Notable Quotes & Moments
- “Influencer marketing is basically completely dead. It becomes creator marketing.” – Ariana (00:00)
- “Reach is no longer guaranteed… it’s all downstream of seeding.” – Cody (00:06)
- “You don’t know what’s going to hit: organic, paid, social. The main focus has to be on this creator approach.” – Cody (00:44, 64:55)
- “Let’s take a bunch of awesome… organic content. Let’s take the top stuff… launch it in the ad account.” – Connor (00:50, 52:34)
- “Instead of paying someone 20 grand for one piece of content because they have followers, it’s better to take that budget and spray and pray.” – Cody (00:58, 55:57)
- “The value of a follower is so diminished… As long as [content] passes my instantaneous sniff test, it doesn’t matter who it’s coming from.” – Connor (00:19, 65:38)
- “You have to be at the right journey in your company. I literally had a four hour board meeting to teach our board how social algorithms work…” – Cody (49:10)
Timestamps for Key Segments
- 00:00 – 00:44: Opening shot at influencer marketing; the rise of creators and the collapse of follower-based “influence.”
- 07:27 – 12:54: Merging creative teams, the need for a structured flywheel, and brands doing it right.
- 14:36 – 16:36: Social's algorithmic shift and why polished, feed-based content is dead.
- 18:09 – 21:48: Distinguishing product-led affiliate content vs. “content-for-content’s-sake.”
- 23:50 – 26:07: Structuring internal teams for content volume, competition, and experimentation.
- 41:10 – 44:36: KPIs, brand search, the value (and challenge) of impressions as a metric.
- 52:34: Affiliate/creator content as the new paid media flywheel.
- 61:55 – 64:55: Why influencer payouts are obsolete; “it’s all about creator democracy now.”
- 68:04 – 70:18: Does Capital B brand content matter?
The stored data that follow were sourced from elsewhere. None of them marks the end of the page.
Task: estimate the ωB97X-D3(BJ) result for gaseous ZnCl(hfac) (name: chloro(hexafluoroacetylacetonato)zinc).
Answer: d(Zn–Cl) 2.105 angstrom, center-to-ligand Zn-O separation 1.947 angstrom, smallest ∠(Cl–Zn–O) 133 degrees, ∠(Cl–Zn–O)_max 134 degrees and θ(O–Zn–O) 93 degrees

Q: What does ωB97X-D3(BJ) give for gaseous ZnCl(OiPr)⁺ (doublet, cation of: chloro(isopropoxo)zinc) (remark: the ion is at best metastable)?
A: The d(Zn–Cl) is 2.045 angstrom, the d(Zn–O) is 1.887 angstrom and the Cl–Zn–O angle is 179 degrees.

Task: estimate the ωB97X-D3(BJ) result for an intermediate of the gas-phase ligand exchange ZnCl2 + AlI3 → ZnClI + AlClI2 (singlet, with both the old and the new bonds).
Answer: length of the Zn–Cl bond that is cleaved in the reaction 2.52 angstrom, Zn-Cl Mayer bond order (bond broken by the reaction) 0.39, length of the Al–I bond that is cleaved in the reaction 2.56 angstrom, Al-I Mayer bond order (bond broken by the reaction) 0.80, Zn-I internuclear distance for the bond formed in going from reactants to products 2.69 angstrom and Zn-I MBO (bond formed on reaction) 0.58

Q: What does PBE0-D3(BJ) give for gaseous ZnCl(StBu)?
A: The d_Zn-Cl (central atom-ligand bond) is 2.084 angstrom, the d_Zn-S (central atom-ligand bond) is 2.132 angstrom, the partial charge on the central Zn from IAO population analysis is 1.24 e and the q_Bader(Zn), central atom is 0.96 e.

Task: estimate the PBE0-D3(BJ) result for gaseous [ZnClI]2.
Answer: d_Zn-Cl (central atom-ligand bond) 2.285 angstrom, d_Zn-I (central atom-ligand bond) 2.410 angstrom, partial charge on the central Zn from IAO population analysis 1.27 e, q_Bader(Zn), central atom 0.99 e and spacing between the two central atoms 3.127 angstrom

Q: What does ωB97X-D3(BJ) give for the first-order saddle point on the gas-phase ligand-exchange pathway from IrCl3 + Zn(C2H5)2 to Ir(C2H5)Cl2 + Zn(C2H5)Cl (triplet path)?
A: The forming Zn–Cl bond length is 3.70 angstrom and the Mayer bond order of the forming Zn-Cl bond is 0.07.

Task: estimate the PBE0-D3(BJ) result for gaseous ZnCl(OSiMe3).
Answer: d_Zn-Cl (central atom-ligand bond) 2.063 angstrom, d_Zn-O (central atom-ligand bond) 1.740 angstrom, partial charge on the central Zn from IAO population analysis 1.40 e and q_Bader(Zn), central atom 1.19 e

Q: What does ωB97X-D3(BJ) give for gaseous ZnCl(NMe2) (name: chloro(dimethylamido)zinc)?
A: The d(Zn–Cl) is 2.093 angstrom, the d(Zn–N) is 1.798 angstrom and the Cl–Zn–N angle is 180 degrees.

DFT results

## Y2MgPdO5 (space group Pca21)
r2SCAN results
volume: 13 Å^3/atom

## gallium niobium nitride (GaNb3N6) (space group Ia-3)
r2SCAN results
volume: 11 Å^3/atom

## CaSc2SiSe6 (space group P-1)
r2SCAN+rVV10 results
volume: 26 Å^3/atom

## Cr3Ga intermetallic (space group Pm-3n)
r2SCAN results
volume: 14 Å^3/atom
experiment: volume 12.58 Å³/atom (diffraction)

## strontium bismuth oxide (Sr3BiO5) (space group P1)
r2SCAN results
volume: 18 Å^3/atom

## MgZnBe4N4 (space group P-3m1)
r2SCAN results
volume: 8 Å^3/atom

## Cu5InTe4 (space group P1)
r2SCAN+rVV10 results
volume: 23 Å^3/atom

## lanthanum copper oxide (La3CuO5) (space group Pnma)
r2SCAN results
volume: 18 Å^3/atom

## CO2 (space group P42/mnm)
optB86b-vdW results
volume: 15 Å^3/atom
experiment: CO2 (Pa-3): volume 14.82 Å³/atom (150 K, diffraction)

## HfNbCu2 intermetallic (space group Pccm)
r2SCAN results
volume: 16 Å^3/atom

## gold tin fluoride (AuSnF3) (space group P3)
r2SCAN+rVV10 results
volume: 16 Å^3/atom

## Fr2Nd2MgCdPo6 (space group Amm2)
r2SCAN+rVV10 results
volume: 41 Å^3/atom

Only at the right maturity—and with the right skills and narrative power.
Summary Table – The New Content Flywheel
| Old Model (Influencer) | New Model (Creator/Algorithmic) | |----------------------------------|------------------------------------------------| | Select few with massive followings| High-volume, diverse, “micro” creators | | Followers drive reach | Algorithm selects content, followers matter little| | Polished, planned, aspirational | Native, “lo-fi”, experimental, volume-based | | Direct measurement, performance | Mixed KPIs: impressions, engagement, learning | | Paid big for individual content | Spray and pray—low cost, high iteration |
Actionable Takeaways for Listeners
- Dismantle silos: Combine or highly coordinate organic and paid creative teams.
- Volume wins: Create 10x more content, expect only a small percentage will feed paid media.
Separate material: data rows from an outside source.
Simulation summary

Calculations on tetragonal Co₃V₂ [I4/mmm] with MACE-MPA-0 (machine-learned potential) yield a lowest optical phonon at the zone centre (negative if imaginary) of 88.86 cm⁻¹. Calculations on trigonal In₅AlAs₃Bi₃ [P3m1] (-2% uniaxial strain along [11-20]) with PBEsol yield a lowest optical phonon at the zone centre (negative if imaginary) of 17.15 cm⁻¹. Calculations on triclinic Zr₂Hf₄Mg₃ [P1̄] with PET-MAD-S 1.6 (machine-learned potential) yield a lowest optical phonon at the zone centre (negative if imaginary) of 74.69 cm⁻¹. Calculations on tetragonal Cu₄Sb [I4/m] with HSE06 yield a lowest optical phonon at the zone centre (negative if imaginary) of 97.19 cm⁻¹. With PBEsol, we obtain for orthorhombic AlTiSi [Cmcm] a lowest optical phonon at the zone centre (negative if imaginary) of 172.4 cm⁻¹, an electron-phonon coupling constant λ of 0.262 and an electrons' mean free path at 300 K of 10.81 nm. Calculations on tetragonal Zn₄S₂SeTe [P4̄m2] with Stillinger-Weber (force field) yield a lowest optical phonon at the zone centre (negative if imaginary) of 73.26 cm⁻¹. With PET-MAD-S 1.6 (machine-learned potential), we obtain for tetragonal Zn₄BeTe₅ [I4̄m2] a lowest optical phonon at the zone centre (negative if imaginary) of 45.90 cm⁻¹, a mean lattice thermal conductivity at 300 K of 17.73 W/(m K), a lattice thermal conductivity across the c axis at 300 K of 19.86 W/(m K) and a mean lattice thermal conductivity at 300 K with a single isotope of each element of 18.49 W/(m K). Calculations on tetragonal B₂NP [P4̄m2] with r²SCAN yield a lowest optical phonon at the zone centre (negative if imaginary) of 427.9 cm⁻¹. Calculations on TiSnPtSe6 [P3m1] (+1.2% biaxial strain in the (0001) plane) with rVV10 yield a lowest optical phonon at the zone centre (negative if imaginary) of 22.12 cm⁻¹. Calculations on monoclinic Sn₂Cu₂Ca [C2/m] with HSE06 yield a lowest optical phonon at the zone centre (negative if imaginary) of 97.15 cm⁻¹. Calculations on monoclinic Sn₂Ge₂STe₂Se [Pm] with r2SCAN+rVV10 yield a lowest optical phonon at the zone centre (negative if imaginary) of 29.32 cm⁻¹. With PBEsol, we obtain for tetragonal MgHgC₄N₄S₄ [I4̄] a lowest optical phonon at the zone centre (negative if imaginary) of 35.13 cm⁻¹, a mean electronic relative permittivity of 3.287, a long-wavelength refractive index (mean over directions) of 1.813 and a birefringence (extraordinary less ordinary index) of -0.143.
DFT-HSE06 run on Am2RbSbS8 in Cm finished: theoretical smallest direct band-gap energy Eg,dir = 0.31 eV
r²SCAN+U run on URb2CsCl6 in P2_1/c finished: theoretical smallest direct band-gap energy Eg,dir = 2.41 eV, theoretical band gap with SOC = 2.15 eV
DFT-HSE06 run on C10H10FeN12O2 in P2_1/c finished: theoretical smallest direct band-gap energy Eg,dir = 2.63 eV, theoretical band gap with SOC = 2.62 eV
r²SCAN+U run on Co3YO6 in C2/m finished: theoretical smallest direct band-gap energy Eg,dir = 2.91 eV
r²SCAN+rVV10 run on K3La2TbSe6 in C2/m (remark: 4f levels left out) finished: theoretical smallest direct band-gap energy Eg,dir = 2.74 eV
DFT-HSE06 run on KCdZn2(BO3)2F in P-31c finished: theoretical smallest direct band-gap energy Eg,dir = 5.02 eV, theoretical band gap with SOC = 4.64 eV
DFT-HSE06 run on MnRb2H6 in Fm-3m finished: theoretical smallest direct band-gap energy Eg,dir = 4.55 eV
DFT-HSE06 run on NpCu2Tl2S4 in C2/m finished: theoretical smallest direct band-gap energy Eg,dir = 1.77 eV
DFT-HSE06 run on RbLi2AgBr4 in I-42m finished: theoretical smallest direct band-gap energy Eg,dir = 4.44 eV, theoretical band gap with SOC = 4.36 eV
DFT-HSE06 run on PuCdRbBr6 in P-31c finished: theoretical smallest direct band-gap energy Eg,dir = 3.50 eV
DFT-HSE06 run on Na2OHCl in P2_1/m finished: theoretical smallest direct band-gap energy Eg,dir = 5.65 eV, theoretical band gap with SOC = 5.65 eV
DFT-HSE06 run on Ba3Ag2Te4 in C2/m finished: theoretical smallest direct band-gap energy Eg,dir = 2.28 eV, theoretical band gap with SOC = 1.79 eV, theoretical lowest direct bandgap including spin-orbit interaction = 2.06 eV
DFT-HSE06 run on HoLa2Na3Se6 in C2/m (remark: 4f levels left out) finished: theoretical smallest direct band-gap energy Eg,dir = 3.07 eV
DFT-r2SCAN run on monoclinic vaterite (calcium carbonate) in C2/c finished: theoretical smallest direct band-gap energy Eg,dir = 5.84 eV
GW (G₀W₀@r²SCAN) run on Zr6O11 in Pmm2 finished: theoretical smallest direct band-gap energy Eg,dir = 1.81 eV, quasiparticle renormalization factor Z at the VBM = 0.75, QP renormalization factor Z_CBM = 0.75, theoretical band gap with SOC = 1.35 eV, theoretical lowest direct bandgap including spin-orbit interaction = 1.79 eV
DFT-HSE06 run on TaYCa2N4 in P2/m finished: theoretical smallest direct band-gap energy Eg,dir = 0.82 eV, theoretical band gap with SOC = 0.82 eV, theoretical lowest direct bandgap including spin-orbit interaction = 0.82 eV
r²SCAN+rVV10 run on AcY2Tl3Se6 in C2/m finished: theoretical smallest direct band-gap energy Eg,dir = 1.97 eV, theoretical band gap with SOC = 1.62 eV
DFT-HSE06 run on Cd2CuCs3F9 in C2/m finished: theoretical smallest direct band-gap energy Eg,dir = 4.07 eV
r²SCAN+rVV10 run on TaCs2I2Br4 in I4/mmm finished: theoretical smallest direct band-gap energy Eg,dir = 0.17 eV, theoretical band gap with SOC = 0.09 eV
DFT-HSE06 run on Cu2BaGeSe4 in I222 finished: theoretical smallest direct band-gap energy Eg,dir = 0.98 eV, theoretical band gap with SOC = 0.99 eV, theoretical lowest direct bandgap including spin-orbit interaction = 0.99 eV; vs experimental value: Cu2BaGeSe4 (P3121): band gap = 1.88 eV (powder); Cu2BaGeSe4 (trigonal, P31): band gap = 1.88 eV (single crystal)
DFT-HSE06 run on C14H18MgO in C2/c finished: theoretical smallest direct band-gap energy Eg,dir = 5.08 eV, theoretical band gap with SOC = 5.01 eV
DFT-HSE06 run on RbAuSe2 in Cmcm finished: theoretical smallest direct band-gap energy Eg,dir = 1.81 eV, theoretical band gap with SOC = 1.61 eV, theoretical lowest direct bandgap including spin-orbit interaction = 1.81 eV
DFT-HSE06 run on ScCu2YO4 in P-3m1 finished: theoretical smallest direct band-gap energy Eg,dir = 3.83 eV, theoretical band gap with SOC = 3.72 eV
DFT-HSE06 run on Cs3RbCd2H8 in P-3m1 finished: theoretical smallest direct band-gap energy Eg,dir = 4.77 eV, theoretical band gap with SOC = 4.52 eV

- Recruit creators, not influencers: Run trials, use customer data, hire creators in residence for ongoing content.
- Brief smarter: Don’t rely on “organic magic”—intentionally brief affiliates and creators to test value props, overcome objections, and fit your content into your paid funnel.
- Let algorithms guide you: Use views/engagement as proxies, but smartly iterate on what the algo and real people latch onto.
- Don’t neglect brand—just be realistic: Episodic/capital B “Brand” content works only for brands with resources, narrative, and a platform fit.
Memorable Moment
Ariana checks the pulse on “influencer marketing:”
“I was listening to a podcast and they were using the term influencer marketing and I just felt like that's basically completely dead...” (00:00)
Cody, on the new doctrine:
"It's all downstream of seeding really... Rather than paying somebody 20 grand for one piece of content because they have followers, it's better to take that budget and spray and pray a little bit." (00:06, 00:58, 55:57)
Connor, the media consumer POV:
“As long as they pass my instantaneous sniff test, it doesn’t matter who it’s coming from. If they have an interesting point, I’ll look at it and I might even act on it.” (00:19, 65:38)
This episode is a must-listen for any marketer grappling with the new rules of organic and paid content, where creator democracy, agile teams, and algorithmic speed have replaced the world of followers, big names, and polished campaigns.